Oxygen concentration dependence of microstructure formed on Ni by backward pulsed laser deposition

Abstract

In the automotive industry, direct joining between resin and metal without additional material is expected due to a growing need for hybrid structures composed of resin and metal. Roughening the metal surface before joining can improve the adhesion with the resin, and forming a microstructure on the metal surface by backward pulsed laser deposition could be a useful method. In the present study, we investigated the dependence of microstructure on the oxygen concentration in the ambient gas during surface processing for controlling the morphology of the microstructure. In the experiments, the oxygen concentration in the ambient gas composed of nitrogen and oxygen was controlled under atmospheric pressure, and microstructure characteristics, such as the shape and hardness, were analyzed.
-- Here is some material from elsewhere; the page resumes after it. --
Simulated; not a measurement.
{"formula": "Cs3Ca2PaTe6", "space_group": "C2/m", "property": "Bader charges", "method": {"name": "r²SCAN+rVV10, with Bader's analysis of the density", "program": "our DFT code", "known_error": "In our tests on over 100 crystals, our DFT code's and VASP's mean charges of an element differed by 0.01 e in the median, and by about 0.3 e at most, in perchlorates, where our DFT code's match a calculation with all the electrons."}, "notes": ["A Bader charge is not an oxidation state: in a salt it's usually smaller, and in an alloy it also counts how the atoms share the space.", "Our own script averages the atoms' charges, and gives any maximum of the density on a bond between two like atoms of a non-metal or metalloid to those atoms.", "The values leave out spin–orbit coupling.", "The remaining notes are on the crystal's structure and ground state.", "Few compounds of Pa have been made, so a missing competing phase is likelier than usual.", "The gap in r²SCAN+rVV10 is typically 20 to 30% too narrow, by our tests.", "With spin–orbit coupling a gap in r²SCAN+rVV10 is usually too narrow, so it needn't be nearer the real one than the gap without."], "values": {"mean_charges_e": {"Cs": 0.76, "Ca": 1.48, "Pa": 1.97, "Te": -1.2}, "mean_basin_volumes_Å3": {"Cs": 40.4, "Ca": 15.2, "Pa": 22.3, "Te": 50.9}}, "structure": {"cell": {"a": 7.929, "b": 13.712, "c": 9.206, "beta": 106.54}, "sites": [["Cs", "2a", 0, 0, 0], ["Cs", "4g", 0, 0.3256, 0], ["Ca", "4h", 0, 0.1656, 0.5], ["Pa", "2d", 0, 0.5, 0.5], ["Te", "4i", 0.2499, 0, 0.6952], ["Te", "8j", 0.2217, 0.3417, 0.691]], "relaxed_in": "r²SCAN+rVV10", "starting_structure": "a calculated one from the Alexandria database"}, "ground_state": {"method": "r²SCAN+rVV10", "program": "our DFT code", "energy_above_hull_meV_per_atom": 0, "magnetic_order": "none"}, "run_times": {"this_property": ["Our DFT code, r²SCAN+rVV10 single point with Bader charges (12 atoms, 100 k-points): 30 s on 16 vCPUs (Intel Xeon)."]}}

As a result, it was demonstrated that the formation range of the microstructure was constant regardless of the oxygen concentration, whereas a rougher microstructure was formed at higher oxygen concentrations, and a dense, flat microstructure was formed at lower oxygen concentrations. These results implied that the oxidation between the nanoparticles in the laser-induced plume and the ambient gas affects the mobility of the nanoparticles on the metal surface, leading to a transmutation in the morphology of the microstructure. Finally, it was shown that it is important to reduce the surface mobility of nanoparticles, such as processing under high oxygen concentration, to form a microstructure that improves adhesion.